Araweelo News Network

In this file photo, jet fighters of the Royal Saudi Air Force perform during the graduation ceremony of the 83rd batch of King Faisal Air Academy. (Photo by AFP)

Riyadh(ANN)-The Royal Saudi Air Force has sent air and technical crews as well as multi-role fighter aircraft to the United States to take part in an advanced aerial combat training exercise hosted at Nellis Air Force Base in Nevada.

Lieutenant Colonel Khalid al-Yousef, the commander of the Saudi team that will participate in the Exercise Red Flag, said pilots and other flight crew members from countries with the best air force systems are set to participate in the Red Flag and Green Flag exercises in order to maximize their readiness for real air combat situations, Arabic-language al-Khaleeg online newspaper reported.
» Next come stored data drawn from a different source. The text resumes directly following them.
Machine-learning estimates (not first-principles results)

formula  space group  case  method  remark  result
Mg2Sb2Te5  P-3m1  Mg–Sb antisite pair, charge: 0  ML-r2SCAN+rVV10  -  energy to exchange two nearby atoms 0.1 eV
La6CuPN2  Cmcm  -  ML-r2SCAN+rVV10  -  estimated band gap 0.0 eV
NaLi2Al3Sb2Se2Br2  P3m1  -  ML-r2SCAN+rVV10  -  bulk modulus 31 GPa
amorphous Sb42Ti31Mg27 oxide  -  -  ML-DFT-r2SCAN  a learned potential made the glass  formation energy -2.5 eV/atom
SrCaCu2Ge2  P6_3/mmc  -  ML-DFT-r2SCAN  -  phonon-limited resistivity at 300 K 26 μΩ cm
Cs2PtH6(110) slab  Fm-3m  from the bulk band edges  ML-DFT-r2SCAN  -  ionization energy 5.7 eV
Cs2PtC2(10-10)/rubidium sulfide (110) heterojunction  -  -  ML-r2SCAN+rVV10 with HSE06 band edges  -  valence offset (film less substrate) 1.6 eV
Y3Pt2Au3  Cmcm  -  ML-DFT-r2SCAN  -  plasma frequency 3.2 eV
Zr2SnO6  P42/mnm  -  ML-DFT-r2SCAN  -  hole mass 1.8 m_e
MoO3  P6_322  -  ML-DFT-r2SCAN  -  electronic permittivity 7.6
LaGa2(0001) on top of tungsten trioxide (001)  -  -  ML-r2SCAN+rVV10 with HSE06 band edges  this method failed a lab check  electron barrier -1.1 eV
KPrO2(0001)/Bi2Te2Se(0001) heterojunction  -  -  ML-r2SCAN+rVV10 with HSE06 band edges  4f levels left out  valence offset (film less substrate) 0.4 eV
LiMgPS4  I-4  -  ML-G0W0 with spin-orbit coupling  -  estimated band gap 4.9 eV
AgInSe2  I-42d  point defect N_Se  ML-r2SCAN+rVV10 with HSE06 band edges  further charges may be stable  transition level above valence band (0/-1) 0.1 eV
CsWO3  Pm-3m  (111) surface  ML-r2SCAN+rVV10  -  surface energy 1.0 J/m2
TaRuIrPt  Pmmm  -  ML-DFT-r2SCAN  -  shear modulus 197 GPa
β-(Al0.625Ga0.375)2O3/β-Al0.25In0.5Ga1.25O3 heterojunction (substrate: β-Al0.25Ga1.75O3(010))  -  -  an ML model of a dielectric-dependent hybrid+SOC  this method failed a lab check  hole barrier from the first layer into the second -0.2 eV
InGaAs (In content 81.25%)/InGaP (In content 93.75%) heterojunction (substrate: In0.25Ga0.75As(001))  -  -  ML-HSE06+SOC  this method failed a lab check  electron barrier from the first layer into the second 0.4 eV
BaBi2W3O9(TeO3)  P2_13  -  ML-DFT-r2SCAN  -  estimated band gap 3.0 eV
LaZn5(10-10) on an indium fluoride (01-12) substrate  -  -  ML-r2SCAN+rVV10  this method failed a lab check  work of separation 2.3 J/m²
hafnium oxide with an Ir3Mo metal gate, with 7 interfacial O atoms per nm²  -  -  ML-DFT-r2SCAN  a learned potential made the glass  unrelaxed work of separation 2.5 J/m²
BaBe3S4  R3m  migration of the S interstitial, path: the easiest  ML-HSE06 on a learned potential's paths  -  migration barrier 0.5 eV
scandium trialuminide (111)/anatase-type titanium dioxide (101) interface  -  -  ML-r2SCAN+rVV10 with HSE06 band edges  -  electron barrier 0.0 eV
BiTe2 bilayer  -  -  ML-r2SCAN+rVV10  this method failed a lab check  work of separation 0.35 J/m²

Yousef added that the purpose of the upcoming large-scale aerial exercises is to enhance the survivability of participants through very realistic aerial war games, and give them the chance to exchange ideas.

Lieutenant Colonel Badr bin Eid al-Fayidi, Assistant Commandant of the Royal Saudi Air Force, also said the air-to-air combat exercises have been held since 1975, and Saudi air crews have participated in the Red and Green Flag exercises six times in a row.

He added that the first stage of the military drills will kick off on Wednesday.

On May 20, the United States and Saudi Arabia signed arms deals worth almost $110 billion. It was the first day of President Donald Trump’s visit to the oil-rich kingdom.

US President Donald Trump, left, and Saudi Arabia’s King Salman bin Abdulaziz Al Saud take part in a signing ceremony at the Saudi Royal Court in Riyadh, Saudi Arabia, on May 20, 2017. (Photo by AFP)

The deal came at the start of Trump’s eight-day foreign tour that took him to the Israeli-occupied Jerusalem al-Quds, the Vatican and meetings with leaders in Europe.

Meanwhile, Saudi Arabia’s participation in the Red Flag and Green Flag exercises comes at a time the Riyadh regime has been incessantly pounding Yemen since March 2015 in an attempt to reinstate the former president, Abd Rabbuh Mansur Hadi, a staunch ally of Riyadh, and to undermine the Houthi Ansarullah movement. The Riyadh regime has, however, failed to reach its goals despite suffering great expenses.

The military aggression has claimed the lives of more than 12,000 people, mostly civilians.

The United Nations Children’s Fund (UNICEF) Resident Representative in Yemen, Meritxell Relano, wrote in a Twitter post on Monday that 201 Yemeni children – 152 boys and 49 girls – have lost their lives and hundreds more sustained injuries in the Saudi-led strikes since the beginning of the current year.

She noted that 347 Yemeni children, including 113 girls, have been maimed as a result of the Yemeni conflict, and that 377 boys have been recruited in the ongoing fighting there this year.